JUSTICE. Relatives of three young victims of Duterte's drug war seek justice in this 2021 photo. From right: Flordeliza Hofer, Aida Sawadjaan, and Nimfa Bacalso with her husband and daughter.

Antonio Manaytay/Rappler

'Good for Duterte. At least he’s being given due process – something my son never got,' says Aida Sawadjaan, mother of a young man killed during the first wave of the bloody war on drugs in 2016

ZAMBOANGA SIBUGAY, Philippines – For nearly a decade, three families in Zamboanga Sibugay who lost their loved ones to the bloody war on drugs in a neighboring province have been fighting an uphill battle for justice, their hopes pinned on the International Criminal Court (ICC) as their legal struggle in a local court moved at a glacial pace.
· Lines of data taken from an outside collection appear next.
Compound & Symmetry & System & Functional & Remark & Result & measured \\
\hline
tetragonal Sr2MgMoO6 & - & electrons in the conduction band & HSE06 + SOC & - & Seebeck coefficient at 300 K and a carrier concentration of 1e+18 cm⁻³ -629 μV/K; Seebeck coefficient at 300 K and a carrier concentration of 1e+19 cm⁻³ -432 μV/K; Seebeck coefficient at 300 K and a carrier concentration of 1e+20 cm⁻³ -242 μV/K; Seebeck coefficient at 300 K and a carrier concentration of 1e+21 cm⁻³ -98 μV/K & - \\
KLiMn2Si4O12 & C2/m & at 600 K & r²SCAN+U & - & phonon frequency below which 50% of the heat is carried for a grain size of 100 nm 146 1/cm; phonon frequency below which 90% of the heat is carried for a grain size of 100 nm 473 1/cm & - \\
olivine-type Mg2SnS4 & - & - & r²SCAN & - & Fröhlich α (holes) 2.27; binding energy E_pol of a hole polaron 98 meV; polaron mass for holes 2.8 m0; average longitudinal optical (LO) phonon energy 42 meV & - \\
NiCr5S8 & P2/m & - & r²SCAN & - & rms displacement of S along the a axis at 298 K 0.075 Å; u_rms(S) along b at 298 K 0.074 Å; square root of the c-axis mean-square displacement (MSD) of S at 298 K 0.080 Å & - \\
BaGa2B2O7 & Cmcm & - & r²SCAN & - & temperature derivative of thermal pressure in the a direction at 300 K 1.6 MPa/K; compressive thermal stress along b per unit temperature rise in a fixed cell at 300 K 1.4 MPa/K; thermal pressure slope ∂P_th/∂T along c at 300 K 1.9 MPa/K & - \\
MnInO3 & P63cm & - & r²SCAN+U & without LO-TO splitting & highest optical phonon frequency at Γ 731 1/cm & highest zone-centre phonon = 680 cm⁻¹ (hexagonal ferroelectric P6_3cm, 10 K, polarised Raman spectroscopy) \\
La2MgZnS5 & Cmc21 & at 300 K & r²SCAN & - & cubic anharmonic force as a percentage of the harmonic force at classical thermal displacements 18; four-phonon percentage of the total scattering rate of heat-carrying phonons 5; percentage of lattice thermal conductivity from wave-like tunnelling 11 & - \\
ZnGeAsP & R3m & - & r²SCAN & may be too low, without LO-TO splitting & frequency of the highest phonon mode 395 1/cm & - \\
BiGa2BO6 & C2/c & hole carriers & HSE06 + SOC & - & Seebeck coefficient at 900 K and a carrier concentration of 1e+18 cm⁻³ 752 μV/K; Seebeck coefficient at 900 K and a carrier concentration of 1e+19 cm⁻³ 553 μV/K; Seebeck coefficient at 900 K and a carrier concentration of 1e+20 cm⁻³ 355 μV/K; Seebeck coefficient at 900 K and a carrier concentration of 1e+21 cm⁻³ 160 μV/K & - \\
La2MnInSe5 & Cmc21 & - & r²SCAN+rVV10 & has imaginary modes; may be too low, without LO-TO splitting & frequency of the highest phonon mode 224 1/cm & - \\
Rb2NaAl6F21 & C2 & - & r²SCAN & - & n for E ∥ (θ = 4° from z, φ = 0° from x) 1.364; n for E ∥ (θ = 86° from z, φ = 180° from x) 1.369; refractive index for light polarized along the b axis 1.370 & - \\
Ag3P11 & Cm & - & r²SCAN & - & Frohlich parameter (hole) 0.067; dimensionless Fröhlich coupling strength for conduction electrons 0.080 & - \\
NaTiF4 & Pbcn & - & r²SCAN+U & - & rms displacement of F along the a axis at 298 K 0.131 Å; u_rms(F) along b at 298 K 0.123 Å; square root of the c-axis mean-square displacement (MSD) of F at 298 K 0.119 Å & - \\
HfTi2Ni3PdAs4 & Pm & - & HSE06 + SOC & - & intrinsic conductivity per unit relaxation time (σ/τ) along the best-conducting principal axis at T = 300 K 31 ×10¹⁸ per Ω m s; intrinsic conductivity per unit relaxation time (σ/τ) along the best-conducting principal axis at T = 600 K 34 ×10¹⁸ per Ω m s; intrinsic conductivity per unit relaxation time (σ/τ) along the best-conducting principal axis at T = 900 K 40 ×10¹⁸ per Ω m s; relaxation-time-normalized conductivity at 300 K (undoped, second-highest principal value) 12 ×10¹⁸ per Ω m s; relaxation-time-normalized conductivity at 600 K (undoped, second-highest principal value) 15 ×10¹⁸ per Ω m s; relaxation-time-normalized conductivity at 900 K (undoped, second-highest principal value) 17 ×10¹⁸ per Ω m s & - \\
Cu2MoO4 & Fd-3m & - & r²SCAN & - & ν of the strongest IR band 716 1/cm; I_IR of the strongest band 2464 km/mol; summed IR intensity ΣI_IR 2751 km/mol; ω_LO,max 748 1/cm & - \\
Ag2Zn(CO3)2 & R-3 & 300 K & r²SCAN & - & phonon frequency below which 50% of the heat is carried 46 1/cm; phonon frequency below which 90% of the heat is carried 191 1/cm & - \\
SrB2S4 & P21/c & - & r²SCAN & - & mean atomic volume 19 A^3/atom & volume = 18.67 Å³/atom (diffraction) \\
Ta3W & Immm & - & r²SCAN & - & phonon free energy at 50 K 25 meV atom⁻¹; phonon free energy at 100 K 21 meV atom⁻¹; phonon free energy at 200 K 0.0 meV atom⁻¹; phonon free energy at 298 K -33 meV atom⁻¹; phonon free energy at 600 K -177 meV atom⁻¹; phonon free energy at 1000 K -428 meV atom⁻¹ & - \\
NaSm3GeS7 & P63 & 600 K & r²SCAN & - & κ_L 1.2 W/m·K; isotopically pure lattice thermal conductivity 1.2 W/m·K; lattice thermal conductivity κ_L for 100 nm grains 0.96 W/m·K; phonon thermal diffusivity 0.62 mm²/s; C_V per unit volume 1.87 MJ/(m³ K); anharmonic linewidth/frequency (heat-capacity-weighted, %) 4.0 & - \\
TlCuHfS3 & Cmcm & - & HSE & - & electronic contribution to the dielectric constant 7.86; refractive index 2.80; birefringence δ 0.291; sub-gap reflectivity R 0.225; electronic contribution to the polarizability 21.4 Å³ per formula unit & - \\
Ga2GeSe & I-42d & - & r²SCAN & - & maximum thickness-shear electromechanical coupling coefficient k² 3.2 %; max. e31,f (clamped film) 0.45 C/m²; max. energy harvesting FoM 1.5 GPa & - \\
Y2InSbO7 & Imma & - & r²SCAN & without LO-TO splitting & highest optical phonon frequency at Γ 806 1/cm & - \\
MgSbF6 & R-3 & - & r²SCAN & - & mean on-site interatomic force constant (IFC) for Mg 170 N/m; mean on-site interatomic force constant (IFC) for Sb 405 N/m; mean on-site interatomic force constant (IFC) for F 93 N/m & - \\
TlMnF4 & C2/c & - & r²SCAN+U & - & E_f -2.6 eV atom⁻¹ & - \\
MgBeSi2P4 & I-4 & electrons & HSE06 + SOC & - & Seebeck coefficient at 300 K and a carrier concentration of 1e+18 cm⁻³ -371 μV/K; Seebeck coefficient at 300 K and a carrier concentration of 1e+19 cm⁻³ -184 μV/K; Seebeck coefficient at 300 K and a carrier concentration of 1e+20 cm⁻³ -76 μV/K; Seebeck coefficient at 300 K and a carrier concentration of 1e+21 cm⁻³ -34 μV/K & - \\
pyrochlore Ca2Sb2O7 & - & hole carriers & r²SCAN + SOC & The undoped crystal's own electrons and holes change the coefficient by 10 μV/K or more up to 10¹⁹ per cm³ at 600 K and up to 10²⁰ at 900 K, and the second set's often at heavier doping and lower temperature too. Those values, of which some even have their sign reversed, hang on the gap, and on giving electrons and holes the same relaxation time. r2SCAN usually makes a gap too narrow. HSE06 gives these bands a gap of 1.44 eV & Seebeck coefficient at 600 K and a carrier concentration of 1e+18 cm⁻³ -176 μV/K; Seebeck coefficient at 600 K and a carrier concentration of 1e+19 cm⁻³ 563 μV/K; Seebeck coefficient at 600 K and a carrier concentration of 1e+20 cm⁻³ 415 μV/K; Seebeck coefficient at 600 K and a carrier concentration of 1e+21 cm⁻³ 219 μV/K & - \\
Al2Sn(BO3)2F2 & I41/amd & 600 K & r²SCAN & - & a-axis lattice thermal conductivity 2.1 W/m·K; lattice thermal conductivity along the b axis 2.1 W/m·K; lattice thermal conductivity along [001] 2.2 W/m·K & - \\
K3MnH5 & I4/mcm & - & HSE & - & electronic contribution to the dielectric constant 2.84; refractive index 1.69; birefringence δ 0.011; sub-gap reflectivity R 0.065; electronic contribution to the polarizability 15.0 Å³ per formula unit & - \\
La5Mo2O12 & P1 & - & r²SCAN+U & - & frequency of the highest phonon mode 730 1/cm; average phonon frequency 303 1/cm; Debye characteristic temperature from the first moment of the phonon spectrum 582 K; largest gap in the phonon spectrum 16 1/cm; vibrational energy at 0 K 56.4 meV atom⁻¹; mass-specific isochoric heat capacity at 298 K 0.359 kJ/(kg K) & - \\
Ga4SnO8 & C2/m & - & r²SCAN & without LO-TO splitting & highest optical phonon frequency at Γ 777 1/cm & - \\
SrLaCuTe2S & Cmcm & - & HSE06 + SOC & - & intrinsic charge-carrier density (n_i, 600 K) 9.9e+14 cm⁻³; intrinsic charge-carrier density (n_i, 900 K) 6.6e+16 cm⁻³ & - \\
TiPdPtAu & I-4m2 & - & PBEsol + SOC & - & ħω_p 4.1 eV; square root of the mean-square Fermi velocity 0.51 ×10⁶ m/s; D(E_F) including both spins 0.38 per eV per atom; total e–ph coupling constant 0.16; transport e-ph coupling strength (λ_tr) 0.17; energy below which phonons contribute 50% of the transport coupling constant λ_tr 19 meV & - \\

Their long-awaited moment happened – the arrest of former president Rodrigo Duterte by authorities on Tuesday, March 11, acting on the request of Interpol based on an ICC-issued warrant. The former president was later flown out of the country on board a chartered flight to The Hague in the Netherlands

In 2021, the families, represented by a retired judge from Ipil town in Zamboanga Sibugay, submitted their representations to the ICC after the court asked victims’ families to send in their “views, concerns and expectations.”

Aida Sawadjaan could hardly contain her emotions when she heard the news. “The day has finally come,” she said in Cebuano, her voice trembling with a mixture of disbelief and relief.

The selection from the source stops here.